Heidenheim celebrates the power of music
The Heidenheim Opera Festival will take place from May 29 to August 2, 2020, under the motto “Power”. It will feature the operas “Don Carlo” and “I due Foscari”, continuing the series of Verdi productions that have already drawn international attention in past seasons. But Ludwig van Beethoven will also receive his due in his anniversary year in performances by the two acclaimed festival ensembles, the Stuttgart Philharmonic and the Cappella Aquileia, under Artistic Director Marcus Bosch.
By definition, power is something that possesses or represents a particular or mysterious strength. With its motto this year, the Heidenheim Opera Festival (OH!) will cleverly cover several levels of meaning at once when the power of music becomes vividly perceptible and, of course, audible in masterpieces by composers including Verdi, Beethoven (in the celebratory year of 2020), Carl Orff and Leonard Bernstein, performed in the unique open-air location of Hellenstein Castle with its powerful medieval architecture. This kind of experience has been guaranteed for years not only by the Stuttgart Philharmonic but also by the Cappella Aquileia, founded in 2011 – which, according to the neue musikzeitung of July 2019, has “ascended to the top league of German festival orchestras” – and its initiator and artistic director, Marcus Bosch. But “Power” will also be an issue directly engaged with on the operatic stage in Heidenheim as a socio-political and interpersonal phenomenon: in Giuseppe Verdi’s “Don Carlo” (production: Georg Schmiedleitner, première: Jul. 10), for example, the machinery of power in 16th-century Spain operates against the background of the Eighty Years’ War triggered by the Spanish occupation of the Netherlands – and impacts tragically on the intimate love relationship depicted in the work.

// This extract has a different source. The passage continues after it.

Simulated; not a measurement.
{"formula": "LaIrPdGe2", "space_group": "P4/nmm", "property": "electric field gradients and quadrupole couplings", "method": {"name": "r²SCAN", "program": "our DFT code", "known_error": "In our tests on 74 crystals, 83 quadrupole couplings of various elements lay typically 10% from the measured ones, and within 25% four times in five, though small ones can be far off."}, "notes": ["The gradients are for atoms at rest. Vzz is the tensor's principal value of largest size. A coupling is the size of eQVzz/h, for the isotope's tabulated quadrupole moment Q (Stone, IAEA, INDC(NDS)-0833, 2021). A site's number counts its element's sites in the structure's order. The gradients are calculated with harder PAW data than usual, which can change the gradients at elements other than Ir by about a tenth.", "Spin–orbit coupling is left out, which can move the gradients at and beside Ir. In our tests it moved some heavy elements' by next to nothing, and Bi's in Bi₂Se₃ by over half.", "The gradient at Pd is what is left of large parts that cancel. In our repeats of gradients over 0.3 × 10²¹ V/m² that passed our other checks, our DFT code's and VASP's sizes differed by over a quarter at 3 of 36 sites of Pd and 12 of 55 of Pt.", "The gradient at Ir is less sure than the known error says. In our repeats of gradients over 0.3 × 10²¹ V/m² that passed our other checks, our DFT code's and VASP's sizes differed by over a quarter at 17 of 48 sites of Ni and 12 of 44 of Ir, against 4% of all others."], "caution": "Some of these results are doubtful; see the notes after them.", "structure": {"origin_choice": 2, "cell": {"a": 4.405, "c": 9.892}, "sites": [["La", "2c", 0.25, 0.25, 0.2574], ["Ir", "2c", 0.25, 0.25, 0.6223], ["Pd", "2a", 0.75, 0.25, 0], ["Ge", "2b", 0.75, 0.25, 0.5], ["Ge", "2c", 0.25, 0.25, 0.8681]], "relaxed_in": "r²SCAN", "starting_structure": "a calculated one from the Open Quantum Materials Database"}, "values": {"sites": {"La": {"Vzz_1e21_V_per_m2": 5.65, "asymmetry": 0.0, "isotope": "139La", "quadrupole_coupling_size_MHz": 28.1, "highest_NQR_line_MHz": 6.03}, "Pd": {"Vzz_1e21_V_per_m2": 5.46, "asymmetry": 0.0, "isotope": "105Pd", "quadrupole_coupling_size_MHz": 87.1, "highest_NQR_line_MHz": 26.1}, "Ge1": {"Vzz_1e21_V_per_m2": -5.05, "asymmetry": 0.0, "isotope": "73Ge", "quadrupole_coupling_size_MHz": 23.9, "highest_NQR_line_MHz": 3.99}, "Ge2": {"Vzz_1e21_V_per_m2": -3.47, "asymmetry": 0.0, "isotope": "73Ge", "quadrupole_coupling_size_MHz": 16.5, "highest_NQR_line_MHz": 2.74}}}, "ground_state": {"method": "r²SCAN", "program": "our DFT code", "energy_above_hull_meV_per_atom": 0, "magnetic_order": "none"}, "notes_on_the_results": {"notes": ["At Ir, a coarser mesh of k-points changes the gradient by 20%.", "By Löwdin's projections, Ir's d orbitals hold 8.08 electrons, and dxy + dx²−y² − (dxz + dyz)/2 − dz² is −0.06, with z along the axis of Vzz. These counts move charge from anions to cations, so they compare only between sites with like neighbours, and to about 0.03 electron. A positive imbalance makes Vzz more positive, but uneven p orbitals, which aren't counted, often outweigh it.", "At La, Pd, Ge1 and Ge2, a coarser mesh of k-points may change the gradient by up to a quarter, or by 0.04 × 10²¹ V/m² where it is small."]}, "run_times": {"this_property": ["Our DFT code, r²SCAN single point with electric field gradients (10 atoms, 2,028 k-points, 800 eV cutoff): 83 s on 16 vCPUs (AMD EPYC).", "Our DFT code, r²SCAN single point with electric field gradients (10 atoms, 968 k-points, 800 eV cutoff): 2.4 min on 4 vCPUs (AMD EPYC).", "Our DFT code, r²SCAN single point (10 atoms, 486 k-points): 37 s on 4 vCPUs (AMD EPYC).", "Together these used 34 vCPU-minutes."]}}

And Verdi’s “I due Foscari” (production: Tibor Torell, première: Jul. 23) is also all about the exercise, abuse, transfer and, finally, deprivation of power, this time in 15th-century Venice, using the example of Francesco Foscari, the 65th doge of the city of lagoons. With the productions of these two works, which contain striking parallels to recent (global) political events, the Heidenheim Opera Festival also provides a subtext to current social discussion. But for Marcus Bosch, the 2020 festival certainly promises to be a celebration of singers as well: “With Leah Gordon, Ania Jeruc, Lionel Lothe and many others, we have engaged fantastic Verdi singers for ‘I due Foscari’ and ‘Don Carlo’.”